FPJ brings to you the Raindrop cake that is making waves in the culinary world along with some other interesting Japanese desserts.
Raindrop water or Mizu Shingen Mochi is a Japanese cult dessert made of mineral water and agar- agar and served with roasted soybean flour and sugar syrup. The crystal clear, glassy looking cake took New York by storm after Chef Darren Wong introduced it a few weeks ago.
The dessert is a transparent jelly-like blob and its appearance resembles very much like palm fruit or Tadgola as called in Hindi. It does not have any particular taste like water. When eating, it’s the texture that is savored more than the taste. People who tasted the cake find it mouth refreshing. The dessert is light, delicate and refreshing. It easily dissolves into a puddle of water if kept at room temperature for 30 minutes. The cake or Mizu Shingen Mochi is a great option for the calorie conscious foodies who crave for desserts after dinner but afraid to eat because of the sugar and fat content.
Available at few super markets in New York and recently also been introduced in Australia, this dessert got much light in past few weeks. In Japanese, ‘Mizu’ means water and ‘Shingen Mochi’ means rice cake. In Japan the dish has become a popular snack and generally enjoyed with sugar-cane juice syrup and Kinako soybean powder. The mochi or cake was first introduced and is trademarked by Kinseiken Seika Company in Japan. Some mochis in Japan are also made of water, sourced from the Southern Japanese Alps. The water from the alps are naturally sweet in taste hence requires no sugar.
How to make it at home:
- 250ml Mineral water
- 2½/3g Agar flakes (depending on water used)

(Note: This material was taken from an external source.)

According to r2SCAN meta-GGA, zirconium tin oxide (ZrSnO₄) (I-4m2) has a largest squared electromechanical coupling factor for thickness-shear vibration of 0.4 %, a max. e31,f (clamped film) of 0.29 C/m² and a largest energy harvesting figure of merit e_31,f²/ε of 0.9 GPa.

- A drop of vanilla essence
- Take a double boiler and heat the water, while doing so sprinkle half the agar flakes on top. Add the rest of the agar gradually; in order to prevent lumpiness, you need to stir while your doing this until you see that the agar is completely dissolved. Towards the end you will see tiny bits floating, which is fine. Add the vanilla sugar. Stir occasionally, trying not to introduce too many bubbles for around 5/10 minutes, until the agar has completely dissolved. You need to pour this mixture into a desired mold of your choice; spurt any bubbles that may come about. Refrigerate it overnight preferably, or, for a minimum of 5 to 6 hours. Once it’s ready carefully unmold the cake and serve it with your desired dressing.
Here are some other Japanese desserts that are too beautiful to eat:
Chirin-chirin Ice Cream
Japan’s Chirin-chirin ice cream is just like any other frozen treat except for the appearance. The treat is made of delicate frozen ice cream that are given petal shape and then skillfully arranged to look like a rose flower. Served in a cone, Chirin Chirin is popular in Japan especially among tourists.
Japanese Glass Sweets
The Japanese sweet is made using seaweed (agar agar), water, sugar and edible flavors and colors. The unique sweets are gluten free, vegan jellies. The texture appears to be hard but is actually soft like any other jelly.
Realistic Animal Lollipops
The realistic lollipop, also called as Amezaiku in Japanese, require special skills to shape the candies. Animals and insects are common Amezaiku shapes and are made using starch syrup. They look so realistic that a vegetarian will think twice before having it.
Summer Wagashi, a traditional Japanese confectionary is made using Mochi or glutinous rice cake, Azuki bean paste and fruits. The Japanese delight is prepared during springs and summer and enjoyed with tea.
The adorable treat is made using salted Sakura flower, water, gelatin or agar-agar and Sakura honey syrup. It is also snacked with Sakura tea. Sakura jelly is made during springs when Sakura flowers bloom. The dish looks like a delicate crystal ball with a Sakura flower inside.